**Page excerpt:**
The question is to find the solution for
$xy'+y=Y^2$ for when y(1)=-1

here is my working

$ \begin{array}{l} xy' + y = y^2 \\ y(1) = - 1 \\ x\frac{{dy}}{{dx}} = y^2 - y \\ \int {\frac{{dy}}{{y^2 - y}} = \int {\frac{{dx}}{x}} } \\ \int {\frac{1}{{y^2 - y}}dy = \int {\frac{1}{x}dx} } \\ \end{array} $

then by partial fractions the left hand side is
$ \begin{array}{l} LHS = \int {\frac{1}{{y^2 - y}}dy} \\ \frac{1}{{y^2 - y}} = \frac{A}{y} + \frac{B}{{(y - 1)}} \\ 1 = (A + B)y - A \\ A = - 1 \\ A + B = 0 \\ B = 1 \\ \int {\frac{1}{{y^2 - y}}dy} = \int {\frac{{ - 1}}{y}dy + \int {\frac{1}{{y - 1}}dy} } \\ = - \ln y + \ln |y - 1| \\ \end{array} $

and right hand side is
$ \begin{array}{l} RHS = \int {\frac{1}{x}dx} \\ = \ln x + c \\ \end{array} $

so
$ - \ln y + \ln |y - 1| = \ln x + c $

raising by power of e

$ \begin{array}{l} - y + y - 1 = x + e^c \\ - 1 = x + e^c \\ \end{array} $

But this does not appear to me to be right, as the y term has fallen off all together, and I don't have the answer for this problem to check, plus am confused where the y(1)=-1 comes in.
March 18th 2009, 04:12 AM
mr fantastic

Quote:

Originally Posted by Craka

The question is to find the solution for
$xy'+y=Y^2$ for when y(1)=-1

here is my working

$ \begin{array}{l} xy' + y = y^2 \\ y(1) = - 1 \\ x\frac{{dy}}{{dx}} = y^2 - y \\ \int {\frac{{dy}}{{y^2 - y}} = \int {\frac{{dx}}{x}} } \\ \int {\frac{1}{{y^2 - y}}dy = \int {\frac{1}{x}dx} } \\ \end{array} $

then by partial fractions the left hand side is
$ \begin{array}{l} LHS = \int {\frac{1}{{y^2 - y}}dy} \\ \frac{1}{{y^2 - y}} = \frac{A}{y} + \frac{B}{{(y - 1)}} \\ 1 = (A + B)y - A \\ A = - 1 \\ A + B = 0 \\ B = 1 \\ \int {\frac{1}{{y^2 - y}}dy} = \int {\frac{{ - 1}}{y}dy + \int {\frac{1}{{y - 1}}dy} } \\ = - \ln y + \ln |y - 1| \\ \end{array} $

and right hand side is
$ \begin{array}{l} RHS = \int {\frac{1}{x}dx} \\ = \ln x + c \\ \end{array} $

so
$ - \ln y + \ln |y - 1| = \ln x + c $

raising by power of e

Mr F says: Below is where your error lies (assuming previous working is correct - I have not checked thoroughly).

**Activity:**
Answer these questions from the forum thread on solving a differential equation.
1. What values do A and B take in the partial fractions?
2. Which term does the first post say "has fallen off all together"?
3. Who is named as the original poster of the passage that mr fantastic quotes?

**Entries shown:**
Compound  Space group  Theory  Result
Tl₂AgU₂Te₆  C2/m  r2SCAN+rVV10  nearest neighbours (U–Te) 3.01 Å; nearest neighbours (Ag–Te) 3.08 Å; nearest neighbours (Tl–Te) 3.36 Å
CoRhAl2  Fm-3m  DFT-r2SCAN  nearest neighbours (Co–Al) 2.53 Å; nearest neighbours (Rh–Al) 2.53 Å
Pt4Cu3  R3  DFT-r2SCAN  nearest neighbours (Pt–Cu) 2.65 Å
Cu2FeInS4  I-42m  DFT-r2SCAN  nearest neighbours (Fe–S) 2.29 Å; nearest neighbours (Cu–S) 2.30 Å; nearest neighbours (In–S) 2.48 Å
Sc₆Co₂In  Immm  DFT-r2SCAN  nearest neighbours (Co–Co) 2.16 Å; nearest neighbours (Sc–Co) 2.56 Å; nearest neighbours (Sc–In) 2.91 Å
HfTi3  Cmcm  DFT-r2SCAN  nearest neighbours (Ti–Ti) 2.93 Å; nearest neighbours (Hf–Ti) 2.95 Å
Rb₂Hg₂PuTe₄  C2/m  r2SCAN+rVV10  nearest neighbours (Hg–Te) 2.85 Å; nearest neighbours (Pu–Te) 3.21 Å; nearest neighbours (Rb–Te) 3.72 Å
U2SnN2  I4/mmm  DFT-r2SCAN  nearest neighbours (U–N) 2.25 Å; nearest neighbours (U–Sn) 3.44 Å
Cs₂MnGaS₄  Fddd  r2SCAN+rVV10  nearest neighbours (Ga–S) 2.28 Å; nearest neighbours (Mn–S) 2.29 Å; nearest neighbours (Cs–S) 3.57 Å
Cs2NaLaCl6  C2/m  r2SCAN+rVV10  nearest neighbours (Na–Cl) 2.71 Å; nearest neighbours (La–Cl) 2.76 Å; nearest neighbours (Cs–Cl) 3.53 Å
Ba₂InTiSe₅  Cmc2₁  r2SCAN+rVV10  nearest neighbours (Ti–Se) 2.47 Å; nearest neighbours (In–Se) 2.52 Å; nearest neighbours (Ba–Se) 3.21 Å
BaZnAl  Cmcm  r2SCAN+rVV10  nearest neighbours (Zn–Al) 2.59 Å; nearest neighbours (Ba–Zn) 3.36 Å
Y₃GaSi  Cmmm  DFT-r2SCAN  nearest neighbours (Si–Si) 2.44 Å; nearest neighbours (Ga–Ga) 2.57 Å; nearest neighbours (Y–Ga) 3.00 Å; nearest neighbours (Y–Si) 3.05 Å
C₁₀H₉ClN₂O₄  P2₁  r2SCAN+rVV10  nearest neighbours (H–N) 1.01 Å; nearest neighbours (C–H) 1.08 Å; nearest neighbours (C–O) 1.21 Å; nearest neighbours (O–N) 1.22 Å; nearest neighbours (C–C) 1.38 Å; nearest neighbours (C–Cl) 1.81 Å
Rb₃Sc₃USe₈  R3̄m  r2SCAN+rVV10  nearest neighbours (Sc–Se) 2.73 Å; nearest neighbours (U–Se) 2.84 Å; nearest neighbours (Rb–Se) 3.40 Å
monoclinic libethenite (dicopper hydroxide phosphate)  -  r2SCAN+U  nearest neighbours (H–O) 0.97 Å; nearest neighbours (P–O) 1.52 Å; nearest neighbours (Cu–O) 1.93 Å
Sc4AuSnN2  P-6m2  DFT-r2SCAN  nearest neighbours (Sc–N) 2.20 Å; nearest neighbours (Sc–Au) 2.88 Å; nearest neighbours (Sc–Sn) 3.09 Å
RbNpF5  C2/c  r2SCAN+U  nearest neighbours (Np–F) 2.11 Å; nearest neighbours (Rb–F) 2.75 Å
ordered Sr₀.₅Ca₀.₅Mg₀.₅Zn₀.₅  F4̄3m  DFT-r2SCAN  nearest neighbours (Ca–Mg) 3.40 Å; nearest neighbours (Sr–Mg) 3.40 Å; nearest neighbours (Sr–Zn) 3.40 Å
gillardite (Cu₃Ni(OH)₆Cl₂)  -  r2SCAN+U  nearest neighbours (O–H) 0.98 Å; nearest neighbours (Cu–O) 1.98 Å; nearest neighbours (Ni–O) 2.08 Å; nearest neighbours (H–Cl) 2.09 Å
PdCuIn₄  I422  DFT-r2SCAN  nearest neighbours (Pd–Cu) 2.69 Å; nearest neighbours (Pd–In) 2.84 Å
NaMgSbS₃  P2₁/m  r2SCAN+rVV10  nearest neighbours (Mg–S) 2.59 Å; nearest neighbours (Sb–S) 2.62 Å; nearest neighbours (Na–S) 2.75 Å
BaZn₂P₂  I4/mmm  DFT-r2SCAN  nearest neighbours (Zn–P) 2.47 Å; nearest neighbours (Ba–P) 3.40 Å
BaSr3Ca9  Cc  DFT-r2SCAN  nearest neighbours (Ca–Ca) 3.72 Å; nearest neighbours (Ba–Ca) 3.79 Å; nearest neighbours (Sr–Ca) 3.80 Å; nearest neighbours (Sr–Sr) 3.81 Å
GGA-PBEsol predicts that PtSe in P4₂/mmc has a G_H of 23.16 GPa, an isotropic Young's modulus in the Voigt–Reuss–Hill (VRH) scheme of 65.27 GPa, a C11 of 164.6 GPa, a C12 of 56.20 GPa, a C13 of 114.5 GPa and a C33 of 268.6 GPa.
GGA-PBE predicts that Li₂NiZrO₄ in C2/m (-2.4% axial strain in the [010] direction) has a maximum distance from Ni to its first-shell neighbors of 2.138 Å and an average Poisson strain of 0.526 %.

Simulation summary

Fe5CoPtNi in P4/mmm, No. 123 | PBEsol | heat of formation: -0.02 eV per atom
Cs2CdSeSO6 in R-3m, No. 166, R-3m order with 0% unlike pairs | MACE-MPA-0+D3(BJ) (machine-learned potential) | heat of formation: -1.61 eV per atom
RbGd2Au3Te5 in Cmcm, No. 63 | PBE+U | heat of formation: -1.06 eV per atom
RhCo3 in Cmmm | RPBE | heat of formation: 0.05 eV per atom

Simulation summary

HSE06 run on GaIrCl6 [C2] finished: calculated direct band gap = 3.81 eV, bandgap calculated with spin–orbit coupling (SOC) = 3.70 eV, calculated minimum direct band gap with spin-orbit coupling = 3.73 eV
r2SCAN run on MgZr2Ag [P4mm] finished: electric field gradient (EFG) V_zz at magnesium nuclei = -0.27 ×10²¹ V/m², asymmetry parameter of the electric field gradient at Mg = 0.00, unsigned quadrupole coupling constant (QCC) of Mg = 1.30 MHz, highest ν_NQR(Mg) = 0.390 MHz, electric field gradient (EFG) V_zz at silver nuclei = -1.52 ×10²¹ V/m², asymmetry parameter of the electric field gradient at Ag = 0.00
r²SCAN + spin-orbit coupling run on SrGeF6 [R-3] finished: valence-band spin-splitting energy = 0.00 meV, valence-band spin-splitting constant = 0.00 eV Å, spin-orbit-induced spin splitting in the conduction band = 0.00 meV, spin-splitting parameter α of the conduction band = 0.00 eV Å
r2SCAN run on MgZr4InN2 [P-6m2] finished: optical dielectric constant (real part, 633 nm) = 2.4, imaginary part of the dielectric function at 633 nm = 18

Simulation summary

formula, symmetry, case, method, calculated VBM–CBM gap [eV]
Hf2PdIr, Fm-3m, on the lattice of Hf2MnIr, PBEsol, 0.00
trigonal ordered Mg0.5Cd0.5S, "P3m1, no. 156", [1-100] axis strained uniaxially by -3%, BEEF-vdW, 1.92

| Crystal | Symmetry | Theory | Calculated largest energy gap near the Fermi level [eV] | Calculated energy gap between occupied and unoccupied states [eV] | observed |
|---|---|---|---|---|---|
| Ba2ScTaO6 | Amm2 | HSEsol | 2.882 | 2.882 | Ba2ScTaO6 (Fm-3m): band gap = 4.66 eV (powder, diffuse reflectance) |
Computed values

manganese hafnium antimonide MnHfSb2 [P-3m1, trigonal]
functional: PET-OMat-S (machine-learned potential)
energy of formation: -0.25 eV/atom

**Exercise output:**
1. A is -1 and B is 1.
2. The y term.
3. Craka is named as the original poster.